Skip to content

aurora start simulation issue

Hi, recently I have a new issue....

To start, using the sbatch script jobs with

--nodes=1 --ntasks-per-node=1 -c 1

run without issue (as expected as the ctest passes etc).

However using (for example)

--nodes=2 --ntasks-per-node=2 

I would find that -c 4 works fine but -c 10, with the same config file, would silently do nothing

I'm talking here about a run with a config file that would without issue work a week ago with '-c 10'

With doing nothing I mean with this: I do sbatch submit.sh and this is submit.sh

#SBATCH -A snic2019-3-398
#SBATCH --output=OUT.%J
#
#SBATCH --nodes=2
#SBATCH --ntasks-per-node=2
#SBATCH --time=00:10:00
#
#SBATCH -c 10
#
#

# Set OMP_NUM_THREADS to the same value as -c
# with a fallback in case it isn't set.
# SLURM_CPUS_PER_TASK is set to the value of -c, but only if -c is explicitly set
    if [ -n "$SLURM_CPUS_PER_TASK" ]; then
      omp_threads=$SLURM_CPUS_PER_TASK
    else
      omp_threads=1
    fi
    export OMP_NUM_THREADS=$omp_threads



date >time_run.dat
echo $SLURM_NTASKS
echo $SLURM_CPUS_PER_TASK
srun --mpi=pmi2 -K1 /home/michiel/fargOCA/build/fargoInit out config.info
srun --mpi=pmi2 -K1 /home/michiel/fargOCA/build/fargOCA ./out -p
date>>time_run.dat

and then the code hangs silently on fargoInit, it does not get excuted.
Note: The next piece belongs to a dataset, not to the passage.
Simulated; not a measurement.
{"formula": "C8H20N6NiS2", "space_group": "P-1", "property": "refractive index and optical absorption", "method": {"name": "r²SCAN+rVV10 by independent particles, moved to HSE06's gap, without excitons, local fields, phonons or spin–orbit coupling", "program": "dft", "known_error": "In our tests on three crystals of molecules or rare-gas atoms the refractive index was 6 to 9% too high, partly because their relaxed cells are denser than the measured ones."}, "notes": ["The onsets rest on HSE06's gap, which is too narrow in such crystals, and leave out excitons, which lower a real edge and so take back much of that error, or reverse it. In our two tests, that gap lay 0.3 and 0.4 eV above the measured edge of absorption."], "caution": "Some of these results are doubtful; see the notes after them.", "structure": {"cell": {"a": 5.578, "b": 7.397, "c": 7.882, "alpha": 90.24, "beta": 93.1, "gamma": 95.39}, "sites": [["Ni", "1a", 0, 0, 0], ["C", "2i", 0.1161, 0.1432, 0.684], ["C", "2i", 0.1691, 0.6922, 0.1713], ["C", "2i", 0.3266, 0.6171, 0.6731], ["C", "2i", 0.3606, 0.1275, 0.273], ["N", "2i", 0.0944, 0.8749, 0.2077], ["N", "2i", 0.2914, 0.9619, 0.3159], ["N", "2i", 0.4823, 0.7716, 0.6193], ["H", "2i", 0.0182, 0.6067, 0.112], ["H", "2i", 0.0664, 0.2119, 0.5665], ["H", "2i", 0.1643, 0.0084, 0.6533], ["H", "2i", 0.1618, 0.657, 0.7271], ["H", "2i", 0.2271, 0.6312, 0.2909], ["H", "2i", 0.2683, 0.2194, 0.7517], ["H", "2i", 0.2771, 0.5268, 0.5642], ["H", "2i", 0.3181, 0.7059, 0.087], ["H", "2i", 0.4206, 0.8394, 0.5144], ["H", "2i", 0.4223, 0.5411, 0.769], ["S", "2i", 0.2489, 0.225, 0.0879]], "relaxed_in": "r²SCAN+rVV10", "starting_structure": "a measured one from the Crystallography Open Database"}, "values": {"refractive_index_at_long_wavelengths": 1.75, "electronic_permittivity": 3.07, "refractive_index_at_589_nm": 1.78, "refractive_index_at_589_nm_by_polarisation": {"at 39° from a": 1.61, "at 40° from b": 1.83, "at 51° from a": 1.9}, "birefringence_at_long_wavelengths": 0.266, "birefringence_at_589_nm": 0.292, "abbe_number": 34, "onset_of_direct_absorption_at_1_per_μm_eV": 3.72, "onset_above_band_gap_eV": 0.1, "onset_of_direct_absorption_at_10_per_μm_eV": 5.39, "direct_absorption_at_589_nm_per_μm": 0, "efficiency_of_an_ideal_solar_cell_0.5_μm_thick_by_direct_absorption_percent": 0.4}, "ground_state": {"method": "r²SCAN+rVV10", "program": "dft", "energy_above_hull_meV_per_atom": 200, "magnetic_order": "none"}, "notes_on_the_results": {"notes": ["Every transition is moved up by 1.87 eV, which makes the least direct gap 3.62 eV, as in HSE06. That is also its band gap.", "The transition across r²SCAN+rVV10's least direct gap, at Γ, is forbidden or nearly so: its Kane energy 2|p|²/m is under 0.01 eV. The first transition at that point whose mean Kane energy is 1 eV or more lies 2.27 eV higher.", "Some polarisation reaches 1 per μm at 3.65 eV, but from 3.85 to 4.52 eV none does, and only at 5.66 eV do they all. The first polarisation lies at 39° from b and the last at 43° from a, 46° apart. In between, the strongest absorption falls back to 0.00 per μm, at 4.28 eV.", "Up to 11 eV, the mean ε₂, smoothed by 0.1 eV, has peaks of 3.3 at 5.9 eV, 3.5 at 7.1 eV and 2.5 at 7.8 eV.", "The shift exceeds the gap that it corrects, so the strength of the absorption near the edge is uncertain.", "A weaker band lies below the main absorption, and the onset at 1 per μm may be either's.", "The remaining notes are on the crystal's structure and ground state.", "Its volume ends 6% smaller than in the measured structure from which it began. The calculation leaves out thermal and zero-point expansion.", "In our tests on crystals of molecules, so narrow a gap in r²SCAN+rVV10 was typically 40 to 50% narrower than HSE06's."]}, "run_times": {"this_property": ["HSE06 single point with band energies (37 atoms, 36 k-points, bands at 7 k-points): 26 s on 16 vCPUs (AMD EPYC).", "r²SCAN+rVV10 single point with independent-particle optics (37 atoms, 60 k-points, 145 bands, k·p interpolation between the k-points): 29 s on 16 vCPUs (AMD EPYC).", "r²SCAN+rVV10 single point with independent-particle optics (37 atoms, 60 k-points, 1 k-point for the optics, 52 empty bands): 21 s on 16 vCPUs (AMD EPYC).", "Together these used 20 vCPU-minutes."]}}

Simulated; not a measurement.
{"material": "amorphous Si₈₇Mg₁₃ oxide", "nominal_atomic_percent": {"Mg": 4.53, "O": 65.16, "Si": 30.31}, "how_its_cells_were_made": "The learned potential PET-MAD-S 1.6 cooled 6 melts of about 100 atoms (starting temperature 4300 to 4500 K) at 94 to 99 K/ps, with its pressure corrected to DFT's, to 45% of their starting temperature, and then to 300 K in a few ps. VASP, in r²SCAN+rVV10 without spin, then relaxed each glass's atoms and volume at 0 K. Springs kept the hot anions from pairing. So fast a quench leaves more disorder than a real glass has, and the composition may really crystallise or unmix.", "cell": "Number 5 of 6. One cell's values scatter about the glass's.", "atoms_in_the_cell": {"Mg": 5, "O": 65, "Si": 30}, "structure": {"method": "A learned potential's quench, last relaxed in r²SCAN+rVV10 by our DFT code.", "cubic_cell_side_angstrom": 11.256, "positions_angstrom": {"Mg": [[10.99, 0.61, 8.72], [2.75, 5.38, 10.06], [5.65, 1.18, 4.31], [2.26, 2.68, 1.72], [0.43, 4.42, 11.14]], "O": [[6.91, 10.61, 9.0], [0.43, 3.32, 1.55], [5.2, 10.8, 7.06], [0.65, 2.1, 9.59], [8.28, 9.78, 5.35], [3.61, 7.12, 2.12], [5.0, 8.72, 5.48], [7.28, 7.42, 5.93], [10.32, 6.94, 2.19], [2.28, 1.11, 0.15], [4.01, 0.04, 4.84], [7.87, 9.5, 2.69], [4.21, 5.7, 0.32], [3.27, 2.07, 8.89], [5.68, 3.02, 9.21], [9.6, 7.68, 4.61], [7.64, 10.46, 0.21], [0.7, 10.96, 7.4], [10.27, 1.07, 1.48], [1.0, 10.73, 1.91], [3.68, 4.7, 8.23], [7.48, 1.55, 10.3], [9.45, 11.18, 9.55], [7.35, 0.53, 3.97], [9.47, 8.14, 7.16], [2.48, 8.11, 10.15], [9.44, 3.08, 3.02], [2.86, 9.66, 6.62], [10.64, 2.02, 7.03], [4.78, 2.72, 3.83], [5.64, 5.1, 3.32], [2.13, 1.74, 5.87], [11.22, 7.78, 11.12], [8.54, 7.94, 0.51], [4.86, 3.29, 6.78], [3.19, 10.0, 0.59], [3.18, 4.44, 2.54], [2.44, 1.46, 3.15], [0.91, 5.2, 9.36], [7.4, 4.71, 1.24], [8.1, 6.01, 3.37], [1.18, 3.9, 7.02], [4.32, 10.01, 9.41], [5.13, 6.22, 6.68], [4.94, 8.22, 11.17], [0.33, 8.4, 8.66], [9.93, 10.88, 3.61], [3.66, 4.84, 5.12], [10.02, 4.34, 8.0], [2.5, 3.54, 10.93], [1.64, 5.77, 0.7], [0.19, 6.32, 7.07], [9.01, 3.53, 5.64], [1.44, 10.78, 4.78], [9.43, 3.21, 0.39], [5.81, 8.41, 7.95], [8.07, 2.58, 7.92], [0.16, 2.91, 4.74], [9.68, 5.66, 11.25], [9.99, 9.8, 1.24], [0.55, 8.67, 6.04], [6.27, 6.99, 1.71], [7.79, 4.22, 9.96], [0.97, 10.2, 10.53], [10.44, 5.23, 4.18]], "Si": [[10.05, 3.68, 4.38], [7.98, 11.25, 10.06], [4.35, 3.12, 8.34], [7.28, 2.81, 9.34], [10.66, 10.93, 2.16], [9.63, 6.48, 3.57], [1.31, 10.08, 6.26], [11.07, 7.87, 7.23], [8.42, 9.44, 1.16], [4.34, 4.21, 3.75], [5.8, 7.69, 6.49], [8.65, 8.28, 5.77], [4.3, 4.85, 6.61], [2.46, 0.77, 4.55], [4.24, 10.09, 5.96], [6.86, 5.66, 2.44], [8.52, 4.49, 0.1], [1.82, 10.85, 0.53], [8.32, 10.55, 3.9], [5.6, 9.97, 8.41], [3.72, 9.11, 10.6], [9.96, 7.16, 0.63], [4.85, 7.09, 1.03], [2.14, 2.19, 10.11], [0.29, 4.94, 7.92], [2.96, 5.73, 1.53], [9.39, 3.11, 7.16], [0.89, 8.61, 10.12], [0.77, 2.55, 6.2], [10.24, 2.65, 1.68]]}}, "density": {"method": "The volume that VASP's r²SCAN+rVV10 gave after the learned potential's quench.", "known_error": "It was 4% from the measured density (root mean square) in 45 oxide glasses and dense films.", "g_per_cm3": 2.33}, "thermal_conductivity": {"method": "Calculated by the harmonic theory of Allen and Feldman, in r²SCAN+rVV10 without spin, by our plane-wave PAW DFT code. That relaxed the cell's atoms again at its volume, to 0.003 eV/Å, and found its force constants by perturbation theory, at 500 eV and Γ. They were interpolated to 4×4×4 wavevectors, with the long-ranged forces of the Born charges. A mode's diffusivity sums its couplings to the others by the heat flux, and we gave that sum's delta function a Gaussian's standard deviation of 1.5 meV, which is four spacings of the lower half of the modes. The modes have Bose–Einstein statistics, and the structure is frozen at every temperature. Anharmonicity, the long free paths of sound waves, any electrons' heat and a film's interfaces are left out.", "known_error": "It usually reads low, and it failed its check on films. For about 55 bulk oxide glasses at room temperature, it gave a median 0.8 of the measured value, and 0.65 to 1.1 for eight in ten. About a quarter of those were measured as diffusivities, which we multiplied by our own heat capacities. For 19 oxide and nitride films the median was 0.8 too, but that range was 0.5 to 1.6, and it predicted the changes between one laboratory's films no better than assuming none. In–Zn and In–Ga–Zn oxides read 0.45 to 0.75, and no oxide of Hf or Zr could be checked. Other temperatures are nearly unchecked, and the cold values can be much lower still, as Si₃N₄'s was at 100 K.", "cautions": ["Some of these results are doubtful; see the notes after them."], "at_300_k_w_per_m_k": 0.899, "along_x_y_and_z_at_300_k_w_per_m_k": [0.858, 0.944, 0.894], "by_temperature_w_per_m_k": {"100 K": 0.446, "150 K": 0.621, "200 K": 0.743, "250 K": 0.832, "300 K": 0.899, "400 K": 0.991, "500 K": 1.05, "600 K": 1.09}, "notes_on_the_results": {"cautions": ["In this cell, some interpolated modes away from Γ are imaginary, and are left out."]}}, "dielectric_response": {"method": "Perturbation theory in r²SCAN+rVV10 by our DFT code, on a shifted 2×2×2 mesh, with the ions' part from the harmonic modes at Γ. One soft mode can dominate that part in a cell.", "known_error": "These weren't themselves checked against measurements. In 356 oxide cells both constants were a median 2% above those of a method in VASP, whose static constant erred by about 25% against measured oxides. That one was 1.6 to 1.8 times too high for five of nine films with much La or Zr, and only 0.4 to 0.6 of the four highest measured constants, those of Nb₂O₅, SrTa₂O₆, LaLuO₃ and a bismuth borate.", "electronic_dielectric_constant": 2.23, "static_dielectric_constant": 4.57, "mean_born_charges_e": {"Mg": 2.03, "O": -1.6, "Si": 3.13}}, "run_times": ["r²SCAN+rVV10 relaxation, perturbation theory with a field and Allen–Feldman sums in our DFT code (100 atoms): 389 s on 16 vCPUs (AMD EPYC)."]}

No error message. Just noting... In the .OUT file it just has the 2 echo statements

(The weird thing is that the issue is, as far as I can tell now, not consistent. Sometimes the same sbatch script works, and sometimes it silently does nothing.)

I am completely lost... Any tips for me on how to proceed?